Angola’s parliament has unanimously passed a new start-up law to support its growing tech ecosystem, boost the digital economy, and close key regulatory gaps.
The law distinguishes start-ups from traditional small businesses by emphasising scalability, technology adoption, and global market potential. It is positioned as a core pillar of the national digital transformation strategy.
The framework is designed to improve legal certainty, attract investment, and stimulate innovation across sectors increasingly shaped by software and digital infrastructure, says Rui Miguêns de Oliveira, Minister of Industry and Commerce.
The legislation introduces a clear legal definition of startups while setting a maximum $3.5 million (approximately 3.2 billion kwanzas) annual revenue cap with no minimum threshold.

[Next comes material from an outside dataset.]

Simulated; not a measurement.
{"formula": "Mg3CdO4", "space_group": "Pmmm", "property": "Seebeck coefficient against doping and temperature", "of": {"carriers": "holes"}, "method": {"name": "Boltzmann equation at a constant relaxation time, on r²SCAN's bands with spin–orbit coupling", "program": "The DFT code and BoltzTraP2 26.3.1", "known_error": "In our only tests with gaps over 1 eV in r²SCAN, on three oxides and TiCoSb, whose gaps reach 2.2 eV, it fell short of all 14 measured coefficients, typically by a third."}, "notes": ["BoltzTraP2 interpolated the bands from 331 k-points that symmetry leaves distinct, and misses further points near the edges by about 1 meV.", "Each mass is that of one parabolic band with as many holes and the same conductivity or Seebeck coefficient.", "The values without an axis are for grains of all orientations side by side.", "While one sign of carrier conducts, the coefficient depends on how the relaxation time changes with energy, and not on its length. The second set of values has scattering in proportion to the density of states, which in doped crystals missed measurements by more, nearly always falling short, and sometimes had the wrong sign.", "Doping only moves the Fermi level in the static crystal's bands, which is crude at 10²¹ per cm³. Phonon drag and polarons are left out, and whether the crystal can be so doped or so heated isn't calculated.", "The remaining notes are on the crystal's structure and ground state.", "The gap in r²SCAN is typically 20 to 30% too narrow, by our tests."], "caution": "Some of these results are doubtful; see the notes after them.", "structure": {"cell": {"a": 3.06, "b": 4.381, "c": 6.207}, "sites": [["Mg", "1a", 0, 0, 0], ["Mg", "2t", 0.5, 0.5, 0.2396], ["Cd", "1c", 0, 0, 0.5], ["O", "1e", 0, 0.5, 0], ["O", "1g", 0, 0.5, 0.5], ["O", "2s", 0.5, 0, 0.2234]], "relaxed_in": "r²SCAN", "starting_structure": "a calculated one from the Open Quantum Materials Database"}, "values": {"net_doping_per_cm3": [1e+18, 1e+19, 1e+20, 1e+21], "seebeck_coefficient_microvolt_per_K": {"300 K": [604, 406, 211, 58], "600 K": [681, 483, 286, 111], "900 K": [732, 533, 336, 154]}, "seebeck_coefficient_with_scattering_by_density_of_states_microvolt_per_K": {"300 K": [575, 377, 188, 39], "600 K": [649, 450, 254, 74], "900 K": [688, 490, 292, 103]}, "seebeck_coefficient_by_axis_microvolt_per_K": {"a": {"300 K": [607, 409, 217, 60], "600 K": [686, 487, 291, 107], "900 K": [731, 532, 335, 147]}, "b": {"300 K": [605, 407, 213, 61], "600 K": [685, 487, 291, 117], "900 K": [738, 540, 343, 160]}, "c": {"300 K": [600, 401, 206, 51], "600 K": [671, 473, 276, 97], "900 K": [718, 520, 323, 140]}}, "conductivity_over_relaxation_time_1e18_per_ohm_m_s": {"300 K": [0.022, 0.22, 2.2, 22], "600 K": [0.022, 0.22, 2.2, 21], "900 K": [0.021, 0.21, 2.1, 20]}, "conductivity_over_relaxation_time_by_axis_1e18_per_ohm_m_s": {"a": {"300 K": [0.0039, 0.039, 0.39, 4.2], "600 K": [0.004, 0.04, 0.4, 4.1], "900 K": [0.0039, 0.039, 0.39, 3.8]}, "b": {"300 K": [0.04, 0.4, 4.0, 41], "600 K": [0.041, 0.41, 4.1, 41], "900 K": [0.041, 0.41, 4.1, 41]}, "c": {"300 K": [0.022, 0.22, 2.2, 19], "600 K": [0.02, 0.2, 2.0, 18], "900 K": [0.019, 0.19, 1.9, 17]}}, "fermi_level_below_the_valence_band_top_eV": {"300 K": [-0.12, -0.06, 0.01, 0.16], "600 K": [-0.29, -0.17, -0.04, 0.15], "900 K": [-0.48, -0.3, -0.11, 0.12]}, "conductivity_mass_in_electron_masses": {"300 K": [1.3, 1.3, 1.3, 1.3], "600 K": [1.3, 1.3, 1.3, 1.3], "900 K": [1.3, 1.3, 1.3, 1.4]}, "seebeck_mass_in_electron_masses": {"300 K": [2.3, 2.3, 2.3, 2.0], "600 K": [2.1, 2.1, 2.1, 2.0], "900 K": [2.1, 2.1, 2.1, 2.1]}, "highest_power_factor_over_relaxation_time_1e10_W_per_m_K2_s": {"300 K": 11, "600 K": 27, "900 K": 49}, "doping_at_that_power_factor_per_cm3": {"300 K": 2e+20, "600 K": 6e+20, "900 K": 1e+21}, "seebeck_coefficient_at_that_power_factor_microvolt_per_K": {"300 K": 153, "600 K": 140, "900 K": 154}, "gap_of_these_bands_eV": 2.57}, "ground_state": {"method": "r²SCAN", "program": "dft", "energy_above_hull_meV_per_atom": 83, "magnetic_order": "none"}, "notes_on_the_results": {"notes": ["The bands have a gap of 2.57 eV, against a gap of 2.57 eV without spin–orbit coupling.", "Within 0.3 eV of their top, the valence bands have maxima at the zone-boundary point k = (0, 0.5, 0.5) (one valley). Here k is in the reciprocal axes of the conventional cell. Valleys with a barrier of under 15 meV between them count as one.", "The highest power factor is sought among the dopings of 10¹⁷ to 10²¹ per cm³ that give the coefficient the carriers' own sign, and leave the Fermi level within 0.5 eV of the gap. At 900 K it is still rising at one of those limits.", "The remaining notes are on the crystal's structure and ground state.", "Another structure of this formula, one built by analogy with a form of Ca₃CdO₄, in space group Cmmm, lies 6 meV per atom below the crystal."]}, "run_times": {"this_property": ["r²SCAN+SOC single point with band energies, 3 runs (8 atoms, 108 k-points): from 9 s (bands at 90 k-points) to 11 s (bands at 177 k-points) on 16 vCPUs (Intel Xeon), summing to 29 s.", "BoltzTraP2, band interpolation and Boltzmann transport (8 atoms, 4 bands, 331 irreducible k-points): 7 s on 4 vCPUs (AMD EPYC).", "BoltzTraP2, band interpolation and search for valleys (8 atoms, 4 bands, 331 irreducible k-points): 4 s on 4 vCPUs (AMD EPYC).", "Together these used 8.5 vCPU-minutes."]}}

This provision allows authorities to recognise early-stage and pre-revenue ventures within the start-up category, says Oliveira.
The policy supports wider government efforts to grow the ecosystem, including the $125 million AfDB-backed Crescer Project (Youth Employment Project) and initiatives like DIGITAL.AO.

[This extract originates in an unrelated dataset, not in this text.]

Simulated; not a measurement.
{"formula": "Cs6H3Br2Cl", "space_group": "C2/m", "property": "relaxed structure and formation energy", "method": {"name": "r²SCAN+rVV10", "program": "dft"}, "notes": ["A learned potential took the relaxation's first steps, and DFT finished it. No distortion of lower symmetry was looked for, except any that an order of spins or orbitals brings, so the crystal may be unstable against one.", "The hull is built from a list of measured and predicted phases of these elements, in the same method. Most of those were relaxed by a learned potential and then loosely by DFT, which in a few left the potential's cell as it was.", "The formation energy leaves out zero-point energy, which matters with so much hydrogen.", "A label such as Cs1 counts that element's sites, in the structure's order.", "The formation energy is relative to bcc Cs, H₂ molecules, solid Br₂ and Cl₂ molecules.", "Our list of phases has no other structure of this formula, so none was compared.", "The gap in r²SCAN+rVV10 is typically 20 to 30% too narrow, by our tests."], "values": {"formation_energy_eV_per_atom": -1.189, "energy_above_hull_meV_per_atom": 38, "cohesive_energy_eV_per_atom": 2.52, "band_gap_eV": 3.38, "gap_is_direct": false, "least_direct_gap_eV": 3.44, "density_g_per_cm3": 3.62, "volume_Å3_per_atom": 38.07, "magnetic_order": "none", "dimensions_of_bonding": 3, "is_polar": false, "nearest_neighbours_Å": {"Cs–H": 3.18, "Cs–Cl": 3.46, "Cs–Br": 3.53}, "neighbours": {"Cs1": "3 H (1 at 3.19 and 2 at 3.21 Å) and 3 Br at 3.55 Å [CsH₃Br₃ octahedron, uneven bonds, angles 83 to 96°]", "Cs2": "3 H (2 at 3.18 and 1 at 3.26 Å), 1 Cl at 3.48 Å and 2 Br at 3.54 Å [CsH₃ClBr₂ octahedron, uneven bonds, angles 84 to 96°]", "Cs3": "3 H (1 at 3.21 and 2 at 3.28 Å), 2 Cl at 3.46 Å and 1 Br at 3.53 Å [CsH₃Cl₂Br octahedron, uneven bonds, angles 85 to 94°]", "H1": "6 Cs (2 at 3.19 and 4 at 3.28 Å)", "H2": "6 Cs (2 at 3.18, 3 at 3.21 and 1 at 3.26 Å)", "Br": "6 Cs (1 at 3.53, 2 at 3.54 and 3 at 3.55 Å)", "Cl": "6 Cs (4 at 3.46 and 2 at 3.48 Å)"}, "lowest_mixture_of_other_formulas": [{"formula": "CsH", "space_group": "Pm-3m", "share_of_atoms": 0.5, "formation_energy_eV_per_atom": -0.3, "structure_is_from": "the Materials Project"}, {"formula": "CsBr", "space_group": "Pm-3m", "share_of_atoms": 0.333, "formation_energy_eV_per_atom": -2.06, "structure_is_from": "the Materials Project"}, {"formula": "CsCl", "space_group": "Pm-3m", "share_of_atoms": 0.167, "formation_energy_eV_per_atom": -2.341, "structure_is_from": "the Materials Project"}], "energy_above_that_mixture_meV_per_atom": 38}, "structure": {"cell": {"a": 20.791, "b": 4.737, "c": 9.558, "beta": 103.92}, "sites": [["Cs", "4i", 0.1578, 0, 0.1057], ["Cs", "4i", 0.1717, 0, 0.5609], ["Cs", "4i", 0.4919, 0, 0.7593], ["H", "2a", 0, 0, 0], ["H", "4i", 0.3331, 0, 0.664], ["Br", "4i", 0.3332, 0, 0.1659], ["Cl", "2c", 0, 0, 0.5]], "relaxed_in": "r²SCAN+rVV10", "before_relaxation": {"source": "a calculated one from the Alexandria database", "space_group": "C2/m", "cell": {"a": 21.298, "b": 4.853, "c": 9.783, "beta": 103.8}, "sites": [["Cs", "4i", 0.1588, 0, 0.1016], ["Cs", "4i", 0.1707, 0, 0.5629], ["Cs", "4i", 0.4935, 0, 0.7571], ["H", "2a", 0, 0, 0], ["H", "4i", 0.3343, 0, 0.6647], ["Br", "4i", 0.3332, 0, 0.1673], ["Cl", "2c", 0, 0, 0.5]]}}, "notes_on_the_results": {"notes": ["The CsH in the mixture lies 7 meV per atom below a measured form, which is in space group Fm-3m (COD 9008622).", "No moments survive from a start with parallel spins.", "The band gap is indirect, from the zone-boundary point k = (0.5, 0.5, −0.5) to the zone-boundary point k = (1, 0, −0.5). The least direct gap lies at the zone-boundary point k = (1, 0, −0.5). Here k is in the reciprocal axes of the conventional cell."], "on_the_method": {"known_error": "On compounds with a large volume per atom in our tests, it missed measured formation enthalpies by 0.06 eV per atom and volumes by 1.7% on average. Its competing phases and elements may have used any of our builds. Put on one zero, their energies agreed within 0.13 meV per atom in nine of ten, but about one magnetic run in fifty ended in another state."}}, "run_times": {"relaxation_and_ground_state": ["The learned potential PET-MAD, first guess at the structure, which DFT may not use (12 atoms): 13 s on 4 vCPUs (Intel Xeon).", "r²SCAN+rVV10 single point (12 atoms, 25 k-points, spin-polarised): 24 s on 4 vCPUs (Intel Xeon).", "r²SCAN+rVV10 relaxation, 2 runs (12 atoms): 5 s (96 k-points, 2 steps) and 7 s (25 k-points, 6 steps) on 16 vCPUs (AMD EPYC).", "r²SCAN+rVV10 single point with band energies, 2 runs (12 atoms, 24 k-points): 5 s (bands at 59 k-points) and 16 s (bands at 75 k-points) on 16 vCPUs.", "r²SCAN+rVV10 single point with band energies (12 atoms, 24 k-points, bands at 11 k-points): 10 s on 4 vCPUs (Intel Xeon).", "Together these used 12 vCPU-minutes."]}}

These programmes, alongside partnerships with the International Finance Corporation, aim to improve access to funding, mentorship, and infrastructure.
However, the legislation lands against a backdrop of structural constraints that could limit its immediate impact.
Angola’s start-up ecosystem remains underfunded and fragmented, with limited access to early-stage capital and weak investor networks.
Fewer than 2% of identified start-ups have secured venture funding, according to a recent assessment by Launch Base Africa.
Deal activity, particularly below $250,000, remains limited, while angel and seed-stage investment structures are largely absent.
A 2024 UNDP report shows Angola attracts only a small share of start-up funding in Southern Africa, lagging behind peers like Botswana, Namibia, and Zambia.
The law signals Angola’s intent to transition from an oil-dependent economy toward technology-enabled growth.
Its success will depend on whether regulatory clarity can be matched with capital formation and sustained ecosystem support, notes the ministry.